Ohio has joined several other states to offer an educator license fee exemption for veterans, active duty service members, and their spouses. The action is meant to recognize the contributions of military families.
Service members, veterans, and military spouses often want to give back to their communities, and one form of such giving back is teaching. While licensing fees may not seem like a large amount, often ranging from $20 to $400, they can add up. It is great to see such states as Ohio showing their appreciation for military service and doing what they can to make this process less cumbersome.
If you are in Ohio and would like to obtain your educator license without a fee, read on to find out more.
How to Receive Your Educator License for Free
- The fees are for any initial Ohio educator license, permit or certificate – or for a renewal
- Veterans must have an honorable discharge
- Candidates will need a SAFE account to apply for a license. Set up a SAFE account here
- Candidates who do not have an Ohio driver’s license may use their military ID or another alternative form of identification to set up their SAFE accounts.
- When you are completing the online license application within SAFE, you will need to verify military service by uploading a scanned copy of a verification document.
- While scanning your verification, please select the PDF file type for the document(s) you will upload.
- If you are a veteran of any branch of the U.S. Armed Forces, you will need to upload your U.S. Department of Defense Form 214.
- If you are a spouse of an active duty member, you will upload a copy of the front of your spouse’s identification card, your marriage license or proof of marriage and a copy of your spouse’s current orders for mobilization/deployment.
Learn more about applying for a new or renewed educator license in Ohio here.
Examples of Other States with Waivers
Ohio isn't alone in offering benefits to military families with educator aspirations. For example, in 2015 Texas began offering waivers on certain educator certification fees to service members, military veterans, and their spouses. Texas will waive fees for standard certificates, probationary certificates, one-year certificates, educational aide certificates, and the review of credentials. They do not waive fees associated with fingerprinting, preliminary criminal history evaluation, renewal (including late and reactivation fees), and reinstatement.
Click here to find out more about waiving your Texas educator fees.
Wisconsin has been waiving such fees since 2012, but only waives one fee per qualified applicant. The waiver cannot be applied toward renewals.
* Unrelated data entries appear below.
Approximate values from a learned model for known or invented materials (not calculations):

When Y₈Zr₆CoNi₃Rh₆ in F-43m is calculated with ML-DFT-r2SCAN, the spin polarisation of current is 1 %. We ran ML-DFT-r2SCAN on Ge₅Ni₂Si in P-6m2 and found that its spin polarisation of current is 15 %. We ran ML-r²SCAN+rVV10 on Hg₃Ce₃PuS₈ in R-3m and found that its spin polarisation of current is 84 %. When Tb₃Co₂Ge₄ in C2/m is calculated with ML-DFT-r2SCAN (remark: 4f moments left out), the spin polarisation of current is 21 %. When Mn3Ga3Si2 in R3m is calculated with ML-DFT-r2SCAN, the spin polarisation of current is 18 %. When Ti₁₂CuMg₃ in P4/mmm is calculated with ML-DFT-r2SCAN, the spin polarisation of current is 4 %. We ran ML-DFT-r2SCAN on FeLa₈Zn₂ in C2/m and found that its spin polarisation of current is 6 %. We ran ML-DFT-r2SCAN on MgIrNi₁₄ in Amm2 and found that its spin polarisation of current is 47 %. When La₁₂Ir₄PdRh in Pm is calculated with ML-DFT-r2SCAN, the spin polarisation of current is 1 %. We ran ML-DFT-r2SCAN on Mn2SiGe3As2 in Fm-3m and found that its spin polarisation of current is 28 %. When Zr₃Co₂Cu in Cmmm is calculated with ML-DFT-r2SCAN, the spin polarisation of current is 27 %. We ran ML-DFT-r2SCAN on LuSc2ZnCu3 in P-62m and found that its spin polarisation of current is -2 %. When La2Sm3Al6Fe5C10 in P-3m1 is calculated with ML-DFT-r2SCAN (remark: 4f moments left out), the spin polarisation of current is 8 %. We ran ML-DFT-r2SCAN on InFe₄Sn in F-43m and found that its spin polarisation of current is 70 %. When Na₃Cu₂H₆ in I4/mmm is calculated with ML-DFT-r2SCAN, the spin polarisation of current is 3 %. When GdTiGa in Pmmn is calculated with ML-DFT-r2SCAN, the spin polarisation of current is 12 %. When SrCe2In3Cu3 in Cc is calculated with ML-DFT-r2SCAN, the spin polarisation of current is -27 %. We ran ML-r²SCAN+rVV10 on Mg3CoTe8 in R-3m and found that its spin polarisation of current is 4 %. We ran ML-DFT-r2SCAN on FePt₅Au₆ in Immm and found that its spin polarisation of current is 36 %. When NiMn₂S₄ in Fd-3m is calculated with ML-DFT-r2SCAN, the spin polarisation of current is 98 %. We ran ML-r²SCAN+rVV10 on Au₃UPu₂Te₆ in C2/m and found that its spin polarisation of current is 59 %. We ran ML-DFT-r2SCAN on Co₅Ag₄ in I4/mmm and found that its spin polarisation of current is 66 %. We ran ML-r²SCAN+rVV10 on K₃TlMn₂Te₆ in C2/m and found that its spin polarisation of current is 92 %. When La₂CuSn in P2₁/m is calculated with ML-DFT-r2SCAN, the spin polarisation of current is 27 %. We ran ML-r²SCAN+rVV10 on Fe3RhSe8 in R-3m and found that its spin polarisation of current is 26 %. We ran ML-DFT-r2SCAN on ThCo₂ in Fd-3m and found that its spin polarisation of current is 9 %. When Cs₂Fe₃Ti(PO₄)₆ in P1 is calculated with ML-r²SCAN+U, the spin polarisation of current is 47 %. We ran ML-DFT-r2SCAN on Fe₂Hf₉Ga in P-6 and found that its spin polarisation of current is 6 %. We ran ML-DFT-r2SCAN on CaHfCo₄P₄ in P4/mmm and found that its spin polarisation of current is 26 %. We ran ML-r²SCAN+U on Ca₂IrO₄ in Pbam and found that its spin polarisation of current is -98 %. We ran ML-DFT-r2SCAN on U₂Co₃Si in R-3m and found that its spin polarisation of current is -29 %. When Bi₃ScFe₈ in R3m is calculated with ML-DFT-r2SCAN, the spin polarisation of current is 48 %.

| Formula | Space group | System | Functional | Result |
|---|---|---|---|---|
| Zn2HfSiS6 | R-3m, No. 166 | calculated at 300 K | ML-r2SCAN+rVV10 | lattice component of thermal diffusivity 2.3 mm²/s |
| MoAgRb2F6 | Fm-3m, No. 225 | - | ML-r2SCAN+U | magnetic ordering temperature in the mean-field approximation 2.2 K |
{"formula": "a-Ga6Ge9Sb15Te70", "xc": "ML-r²SCAN+rVV10", "remark": "a learned potential made the glass", "formation energy [eV/atom]": 0.00}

Output of a DFT surrogate for possibly hypothetical materials (not calculations)

Formula & Space group & System & Functional & Remark & Result \\
\hline
amorphous W$_{0.81}$Al$_{0.19}$O$_{0.65}$N$_{1.38}$ & - & - & ML-r2SCAN+rVV10 & a learned potential made the glass & energy of formation -1.2 eV atom⁻¹ \\
amorphous Al62Sb30Y5Sr3 oxide & - & - & ML-r2SCAN & a learned potential made the glass & ΔE$_f$ -2.7 eV atom⁻¹ \\
R-3m RbErS2(10-11) on F-43m BAs(110) & - & - & ML-r2SCAN+rVV10 & this method failed a lab check & interfacial work of separation 0.4 J/m^2 \\
Ag2 Nb1 O6 Ta1 & R3 & point defect V$_\text{O}$ & an ML model of the study of a defect (r2SCAN, against HSE06's band edges) & further charges may be stable & defect formation energy for a midgap Fermi level, minimized over the allowed atomic chemical potentials 2.3 eV \\
VIr7 & P-6m2 & - & ML-r2SCAN & - & heat of formation -0.2 eV atom⁻¹ \\
amorphous ZrO$_2$ with a CuRe overlayer & - & - & ML-r2SCAN & a learned potential made the glass & unrelaxed W$_{ad}$ 1.5 J/m^2 \\
Lu3 Tc1 & P6$_3$/mmc & - & ML-r2SCAN & - & bulk modulus K 68 GPa \\
Cs10 Np3 S20 Sb1 Sr6 & C2/m & - & ML-r2SCAN+rVV10 & - & estimated bandgap 0.8 eV \\
amorphous HfO$_2$ with an Al$_3$Cd overlayer, interfacial oxygen 7 nm⁻² & - & - & ML-r2SCAN & a learned potential made the glass & unrelaxed W$_{ad}$ 3.6 J/m^2 \\
LaCa2Pd6PtCu2 & R-3m & - & ML-r2SCAN & - & unscreened plasma frequency 3.1 eV \\
monolayer Sb2Te3 on Bi(01-12) & - & - & ML-r2SCAN+rVV10 with HSE06 band edges & this method failed a lab check & φ$_{Bn}$ -0.2 eV \\
ZrSiS/1L-SnSe$_2$ contact & - & - & ML-r2SCAN+rVV10 with HSE06 band edges & this method failed a lab check & φ$_{Bn}$ 0.2 eV \\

cuspidine (Ca$_{4}$Si$_{2}$O$_{7}$F$_{2}$), praseodymium substitutional on calcium (PrCa), in the growth environment that most promotes this defect by ML-r2SCAN with HSE06 band edges (remark: further charges may be stable) => formation energy (E$_{F}$ = E$_{g}$/2) -0.88 eV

Estimates from a network trained on simulations for possibly hypothetical materials (not first-principles results):

When P-3m1 Sc2C(01-11) on R-3m Sr3V2O8(01-12) is calculated with ML-r2SCAN+rVV10 with HSE06 band edges (remark: this method failed a lab check), the φ$_{Bn}$ is 0.4 eV.
We ran ML-r2SCAN on Pt$_8$Mo [I4/mmm, No. 139] and found that its bulk modulus B$_0$ is 276 GPa.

ML-r²SCAN gives strontium yttrium selenide (SrY4Se5) (C2/m) an energy of the lowest plasmon mode of 2.3 eV.
ML-r²SCAN gives Ni3Al intermetallic (P4/mmm) a density of states at the Fermi level of 0.601 per eV per atom.
ML-r²SCAN gives BaMgOS (Cmcm) (at 300 K) a lattice thermal diffusivity of 2.27 mm²/s.
ML-r²SCAN predicts that Ca2Pd4BP3 (P-4m2) has a reflectivity at the bottom of the spectral dip of 29.4 %.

You must apply for a voucher first, which you then take to the Department of Public Instruction for registration. The license does not expire while the service member is on active duty, and the license can be extended at no cost with the request of an extension or renewal.
Click here to find out more about waiving your Wisconsin educator fees.
There are likely other states with similar benefits, and we certainly hope more will follow suit. Teaching is a noble profession, and what better people to help educate the future of our country than our veterans, service members, and military spouses.